The aftermath of last weekend’s deadly El Paso mass shooting sparked a battle by tech platforms to drop 8chan, as the Washington Post initially reported. On Tuesday, the situation grew even more dire for 8chan after owner Jim Watkins was called to testify to Congress, Reuters reports.
After the extremist message board was dropped by internet service provider Cloudflare, 8chan reappeared briefly, bolstered by BitMitigate — until BitMitigate, 8chan and neo-Nazi site Daily Stormer all went dark. Voxility, another tech firm that leased servers to BitMitigate, had announced it was dropping all server support to BitMitigate, which previously supported the Daily Stormer after that site was dropped by Cloudflare in 2017.

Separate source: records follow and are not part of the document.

{"compound": "Ti2VIr2CuAl2", "space_group": "P-4m2, tetragonal", "method": "DFT-r2SCAN", "intraband plasma frequency [eV]": 2.43, "square root of the mean-square Fermi velocity [×10⁵ m/s]": 3.80, "figure of merit ρ0λ [×10⁻¹⁶ Ω m²]": 35.6, "minimum plasma frequency [eV]": 2.42, "maximum Drude plasma frequency [eV]": 2.44, "resistivity × MFP along the best axis [×10⁻¹⁶ Ω m²]": 34.1}
{"compound": "Nb2MnAl3", "space_group": "P63/mmc", "method": "DFT-r2SCAN", "E_form [eV per atom]": -0.40}
{"compound": "ScCu2Zn9", "space_group": "P6/mmm, hexagonal", "method": "DFT-r2SCAN", "scandium 3d occupation number per atom": 2.3, "occupied Sc 3d band center relative to the Fermi level [eV]": -1.70, "copper 3d occupation number per atom": 9.8, "occupied Cu 3d band center relative to the Fermi level [eV]": -3.55, "zinc 3d occupation number per atom": 10, "occupied Zn 3d band center relative to the Fermi level [eV]": -7.75}
{"compound": "HgCd2In2Br6", "space_group": "P2/m, monoclinic", "method": "r2SCAN+rVV10", "absorptive part of the interband relative permittivity at 0.5 eV": 19, "absorptive part of the interband relative permittivity at 0.75 eV": 12, "absorptive part of the interband relative permittivity at 1 eV": 3.9, "absorptive part of the interband relative permittivity at 1.25 eV": 1.5, "absorptive part of the interband relative permittivity at 1.5 eV": 0.85, "absorptive part of the interband relative permittivity at 2 eV": 0.58}
{"compound": "Ba2PuO2(PO4)2", "space_group": "C2/m", "method": "DFT-r2SCAN", "distance to the convex hull [meV atom⁻¹]": 0.0, "E_coh [eV per atom]": 5.80, "crystallographic density Dx [g/cm3]": 5.26, "DFT+SOC formation energy [eV per atom]": -2.990}
{"compound": "CsNaYCl5", "space_group": "C2/c", "method": "r2SCAN+rVV10", "electron effective mass for density of states calculations [mₑ]": 3.3, "300 K effective density of conduction-band states NC [cm⁻³]": 1.5e+20, "CB1–CB2 separation [eV]": 0.12, "hole mass [mₑ]": 5.9, "hole density-of-states effective mass [mₑ]": 9.2, "Nv at room temperature [cm⁻³]": 7e+20}
{"compound": "Ba8Bi4O3", "space_group": "I4/mmm, tetragonal", "method": "r2SCAN+rVV10", "Bader partial charge averaged over Ba sites [e]": 1.33, "Bader partial charge averaged over Bi sites [e]": -1.56, "Bader partial charge averaged over O sites [e]": -1.46}
{"compound": "Pd2AuGe4", "space_group": "R-3m, rhombohedral", "method": "DFT-r2SCAN", "palladium 4d occupation number per atom": 9.2, "occupied Pd 4d band center relative to the Fermi level [eV]": -4.05, "gold 5d occupation number per atom": 9.5, "occupied Au 5d band center relative to the Fermi level [eV]": -5.22, "germanium 4s occupation number per atom": 1.6, "occupied Ge 4s band center relative to the Fermi level [eV]": -8.48}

Cloudflare CEO Matthew Prince briefly alluded to the company’s previous high-visibility drop of services to the Daily Stormer during his Des Moines appearance at the Monetery Tech Summit in May.
“Today, Cloudflare runs a whole bunch of the internet, and we can, at some level, pick and choose what is and is not online. But I don’t think that I have, personally, any political legitimacy to be the arbiter of what is and is not online,” Prince told Dwolla CEO Ben Milne at the time.
In a blog post on Monday, Prince announced the immediate end of Cloudflare services for 8chan.
“Many of our customers run platforms of their own on top of our network. If our policies are more conservative than theirs, it effectively undercuts their ability to run their services and set their own policies. We reluctantly tolerate content that we find reprehensible, but we draw the line at platforms that have demonstrated they directly inspire tragic events and are lawless by design,” Prince wrote. “8chan has crossed that line.”